Dion Moult Seriously who ever reads this description.

Happy 2010!

Before anything happens let me start by saying how I bet my Christmas was better than yours. It’s probably the best Christmas I’ve ever had in my life.

We arrived in Hong Kong a few days before Christmas and then transferred for the 14 hour flight to the Toronto Pearson Airport with a chair that wouldn’t recline and 50 bad movies to choose from. After the ordeal (don’t ever watch "Watchmen") we ambled out to meet our relative(s). Say, did you know that 0.3% of road accidents in Canada involve moose? Someone needs to tell me why they let moose behind the wheel.

The next few days were spent (after loitering in our Grandma’s house) in the little aging town of Belleville to help move our other Grandma’s house. You know that feeling when you know somebody and think it’s normal until you suddenly realise it isn’t? Or rather if you’ve seen the film "A Beautiful Mind" when they walk into Nash’s office and see what he’s been doing all that time:

Yeah, it’s something like that but a good 10 times more shocking.

To abruptly change the subject to a considerably less vague one we then hopped onto a train to Quebec. If anybody tells you that you need to speak French in Quebec, they lie – everybody there can speak English fine and just conceal it to poke fun at tourists. If anybody tells you that all Christmasses in Quebec are white, they’re not lying – it snows like it doesn’t care you exist. -15 degrees on the street and the most fattening fast foods in the world (Poutine – a French-Canadian concoction comprised of french fries, gravy, and cheese curds) is definitely something to reckon with.

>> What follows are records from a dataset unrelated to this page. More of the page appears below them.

Calculated properties

According to a mean-field microkinetic model on optB88-vdW//rev-vdW-DF2 (worse than guessing on published processes), rhodium thermal ALD on Rh(211), metal precursor [RhCl(CO)2]2, co-reactant O3 (doses: 10 Pa for 2 s then 100 Pa for 10 s, with 5 s purges) (remark: this model missed its lab check; every site acts as a step edge in the model; the model has no sink for the precursor's carbon, so any that stays limits growth; no sign that the precursor is stable; saturation is unsure, as dense layers rebuild the surface; near this end, growth that counts as self-limited may still rise with the dose; near this end, growth may be false, as it's under a layer whose volatility is assumed) has an ALD window upper limit (scan range 50–400 °C) of 200 °C.
According to a mean-field microkinetic model on r2SCAN+rVV10//rev-vdW-DF2 (worse than guessing on published processes), thermal ALD of NiAl on Al/Ni-terminated NiAl(110) from Ni(iPr-dad)2, then AlI3, then H2 (doses: 10 Pa for 2 s then 100 Pa for 10 s then 100 Pa for 10 s, with 5 s purges, iPr-dad: 1,4-diisopropyl-1,4-diazabutadiene) (remark: this model missed its lab check; the model has no sink for the precursor's carbon, so any that stays limits growth; no sign that the precursor is stable) has an ALD window upper limit (scan range 50–400 °C) of 400 °C.
According to a mean-field microkinetic model on r2SCAN+rVV10//rev-vdW-DF2 (worse than guessing on published processes), the Ru(acac)2(CO)2/CH3CH2I/H2 thermal ALD process for Ru on Ru(0001) (doses: 10 Pa for 2 s then 100 Pa for 10 s then 100 Pa for 10 s, with 5 s purges, acac: acetylacetonate) (remark: this model missed its lab check; the model has no sink for the precursor's carbon, so any that stays limits growth; no sign that the precursor is stable) has an ALD window upper limit (scan range 50–400 °C) of 400 °C.
According to a mean-field microkinetic model on optB88-vdW//rev-vdW-DF2 (worse than guessing on published processes), thermal ALD of Mo on Mo(110) using MoCl5 and SiH4 (doses: 10 Pa for 2 s then 100 Pa for 10 s, with 5 s purges) (remark: this model missed its lab check; some by-products' volatility is assumed) has an ALD window upper limit (scan range 50–400 °C) of 400 °C.
At the a mean-field microkinetic model on rev-vdW-DF2 (worse than guessing on published processes) level, thermal ALD of RuSi on Ru/Si-terminated CsCl-type RuSi(110) from RuCp2, then SiCl4, then H2 (doses: 10 Pa for 2 s then 100 Pa for 10 s then 100 Pa for 10 s, with 5 s purges) (remark: this model missed its lab check; growth from the precursor alone may be false; the model has no sink for the precursor's carbon, so any that stays limits growth; no sign that the precursor is stable; rests on which adsorbates are assumed to crowd each other; the precursor may go on decomposing, so the real window may end far lower; the film may be impure) shows an ALD window upper limit (scan range 50–400 °C) of 400 °C.
At the a mean-field microkinetic model on r2SCAN+rVV10//rev-vdW-DF2 (worse than guessing on published processes) level, thermal Ir ALD on Ir(111) with CpIr(C2H4)2 as the precursor and N2H4 as the co-reactant (doses: 10 Pa for 2 s then 100 Pa for 10 s, with 5 s purges) (remark: this model missed its lab check; the model has no sink for the precursor's carbon, so any that stays limits growth; no sign that the precursor is stable; the window has gaps) shows an ALD window upper limit (scan range 50–400 °C) of 400 °C.
According to a mean-field microkinetic model on r2SCAN+rVV10//rev-vdW-DF2 (worse than guessing on published processes), IrSi-on-IrSi(011) thermal ALD (Si termination, b < a < c, Ir(acac)(CO)2 precursor, then SiH2Cl2 co-reactant) (doses: 10 Pa for 2 s then 100 Pa for 10 s, with 5 s purges, acac: acetylacetonate) (remark: this model missed its lab check; growth from the precursor alone may be false; the precursor already loosens a ligand as it lands; the model has no sink for the precursor's carbon, so any that stays limits growth; no sign that the precursor is stable; some by-products' volatility is assumed; saturation is unsure, as dense layers rebuild the surface; near this end, the cycles swing, perhaps falsely, and their mean is taken) has an ALD window upper limit (scan range 50–400 °C) of 350 °C.
At the a mean-field microkinetic model on optB88-vdW//rev-vdW-DF2 (worse than guessing on published processes) level, RhSi deposition by thermal ALD on (011)-oriented, silicon-terminated RhSi (isostructural with MnP, b < a < c) exposed to Rh(CH2CHCH2)3 and then Si2H6 in each cycle (doses: 10 Pa for 2 s then 100 Pa for 10 s, with 5 s purges) (remark: this model missed its lab check; growth from the precursor alone may be false; the precursor already loosens a ligand as it lands; the model has no sink for the precursor's carbon, so any that stays limits growth; no sign that the precursor is stable) shows an ALD window upper limit (scan range 50–400 °C) of 325 °C.
According to a mean-field microkinetic model on r2SCAN+rVV10//rev-vdW-DF2 (worse than guessing on published processes), the thermal ALD cycle Ni(CO)4 → purge → SiH3N(CH3)2 → purge for NiSi2 on the Si-terminated (111) surface of NiSi2 (doses: 10 Pa for 2 s then 100 Pa for 10 s, with 5 s purges) (remark: this model missed its lab check; growth from the precursor alone may be false; the model has no sink for the precursor's carbon, so any that stays limits growth; no sign that the precursor is stable) has an ALD window upper limit (scan range 50–400 °C) of 325 °C.
According to a mean-field microkinetic model on rev-vdW-DF2 (worse than guessing on published processes), thermal ALD of CoSi2 on Si-terminated CoSi2(111) from CoCl2, then Si3H8 (doses: 10 Pa for 2 s then 100 Pa for 10 s, with 5 s purges) (remark: this model missed its lab check; growth from the precursor alone may be false; some by-products' volatility is assumed; saturation is unsure, as dense layers rebuild the surface; the precursor would condense; the film may be impure; a dose's limit may be the assumed depth at some temperatures) has an ALD window upper limit (scan range 50–400 °C) of 250 °C.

[HSE] Be2Si2P3As (space group Fmm2), P1 order with 67% unlike pairs: calculated E_gap = 1.49 eV
[GGA-PBEsol] PbSbAsO6 (space group P312), on the lattice of BaSbAsO6: elastic Debye temperature θD = 339.3 K
[r²SCAN] Hf3Zr2In3 (space group Immm), on the lattice of Hf3Ti2In3: mean nearest-neighbour (NN) spacing = 2.997 Å, Zr-site bond length averaged over the 12 nearest neighbours = 3.079 Å
[rev-vdW-DF2] orthorhombic silicon phosphide (space group Cmc2_1): ΔEf = -0.14 eV/atom; vs measured: formation enthalpy = -61.9 kJ/mol (298 K)
[HISS] HfFeH (space group Pmma): calculated E_gap = 0.00 eV
[HSE06+D3] C8H6Te2 (space group P21/c): distance from hydrogen to the closest atom in its first coordination shell = 1.080 Å, d_max from H to its first coordination shell = 1.087 Å
[PET-MAD-S 1.6 (machine-learned potential)] PdGaF6 (space group P-1): GH = 32.71 GPa, Hill-averaged Young's modulus = 78.04 GPa, ν (Hill average) = 0.193, aggregate compressional wave velocity VP = 4.158 km/s, vt (polycrystal) = 2.565 km/s, elastic Debye temperature θD = 366.8 K
[GGA-PBEsol] alpha-bismuth oxide (space group P2_1/c), -2% uniaxial strain along [100]: volume per atom = 16.2 Å3/atom; vs measured: unstrained Bi2O3 (P21/c): volume = 16.51 Å³/atom (diffraction)
[GGA-PBEsol] Ca4O2TeSe (space group Amm2): ΔEf = -2.33 eV/atom
[vdW-DF-cx] VHg (space group R-3m) (remark: not the ground state): magnetic moment per atom = 0.29 μ_B/atom
[HSE] MgV2O4 (space group Cmcm), spins ferromagnetic (remark: doubtful: it includes the strain energy of another functional's geometry): ΔEf = -2.70 eV/atom
[HSE] La2Zn2Cu (space group C2/m): electronic density of states near the Fermi level (within about 0.2 eV) = 0.595 states/eV per atom
[MS-PBEl] Cr11Si5 (space group Pm-3m) (remark: doubtful): magnetic moment per atom = 0.62 μ_B/atom
[HSE] ZnIn2GeO6 (space group R3), -2.4% uniaxial strain along [0001], other dimensions held: mean nearest-neighbour (NN) spacing = 1.954 Å, distance from indium to the closest atom in its first coordination shell = 2.098 Å, d_max from In to its first coordination shell = 2.241 Å
[rev-vdW-DF2] ZnGeSe (space group P3m1): volume per atom = 20.0 Å3/atom
[r²SCAN] NiAgB2F8 (space group P-3m1): volume per atom = 13.3 Å3/atom
[GGA-PBEsol] Ca2MoO5 (space group C2), -1.5% biaxial strain in the (001) plane: volume per atom = 14.5 Å3/atom
[GGA-PBEsol] Rb2Ge2PAs (space group P3m1): calculated E_gap = 0.37 eV
[r2SCAN+rVV10] MnSe (manganese selenide) (space group P-3m1), -2% biaxial strain in the (0001) plane: volume per atom = 23.8 Å3/atom; vs measured: unstrained MnSe (P63mc): volume = 24.70 Å³/atom (diffraction)
[HSE] RbTe (space group P-62m), at 2 GPa: volume per atom = 42.8 Å3/atom
[r²SCAN] Ti3Sn (space group Pm-3m), +3.38% shear strain between [110] and [001] (remark: doubtful): mean Fermi speed = 1.894 10⁵ m/s
[HSE] Mn2CoGe (space group P4/mmm) (remark: doubtful: it relaxed to a cell whose proportions differ from the given one's by over 8%; without LO-TO splitting): highest phonon wavenumber at q = 0 (without LO–TO splitting) = 245 cm-1
[SOGGA] Ti2CdI4 (space group C2/m): ΔEf = -0.71 eV/atom
[GGA-PBEsol] NaFeH3 (space group P6_3/mmc), spins up-up-down-down (remark: doubtful): highest spin moment of any atom = 0.001 μ_B, ΔE vs. the FM-start solution = 79.76 meV per Fe atom
[GGA-PBEsol] CdIn2SnAs3P (space group P1): calculated E_gap = 0.00 eV
[GGA-PBEsol] Hf4TaC5 (space group I4/m): ΔEf = -0.97 eV/atom
[r2SCAN+D3(BJ)] CH7Ga3O (space group P-1) (remark: without LO-TO splitting): highest phonon wavenumber at q = 0 (without LO–TO splitting) = 2184 cm-1
[revTPSS] TaNbN2 (space group P-3m1): volume per atom = 10.8 Å3/atom
[r²SCAN] Hf2ZrSiO8 (space group P-42m), on the lattice of Hf2ZrTiO8: electron effective mass = 2.31 m_e
[r²SCAN] WAs2 (tungsten diarsenide) (space group C2/m), +1.6% biaxial strain in the (001) plane: d_max from As to its first coordination shell = 3.002 Å, out-of-plane strain ε⊥ for the (001) orientation = -1.057 %
[r²SCAN] LaSc2O4 (space group Cmcm): ΔEf = -3.60 eV/atom
[SevenNet-0 (machine-learned potential)] AgAlO2 (silver aluminate) (space group R-3m), on the lattice of AgGaO2: elastic tensor component C44 = 26.15 GPa, ν (Hill average) = 0.299, aggregate compressional wave velocity VP = 5.577 km/s, vt (polycrystal) = 2.985 km/s, elastic Debye temperature θD = 427.1 K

The Christmas day itself was spent in Quebec. Then it was back to Toronto.

I was introduced to a lovely tradition on Boxing day known as lemon gift giving. This is where you wrap up all the terrible "gifts" that nobody wants and you give them to people. You’re then allowed to trade (well "trade" with only one party’s consent) a maximum 3 times until you get stuck with the lesser evil. I ended up with a large size union jack. Oh, aren’t we so Canadian.

The rest of the plot of this mother of all summaries of a holiday recount was something to do with maple syrup, those heavenly Decadent cookies again and something to do with a snowstorm in Philadelphia.

The moral of the story is that when you grow up, you should definitely buy a fooseball table.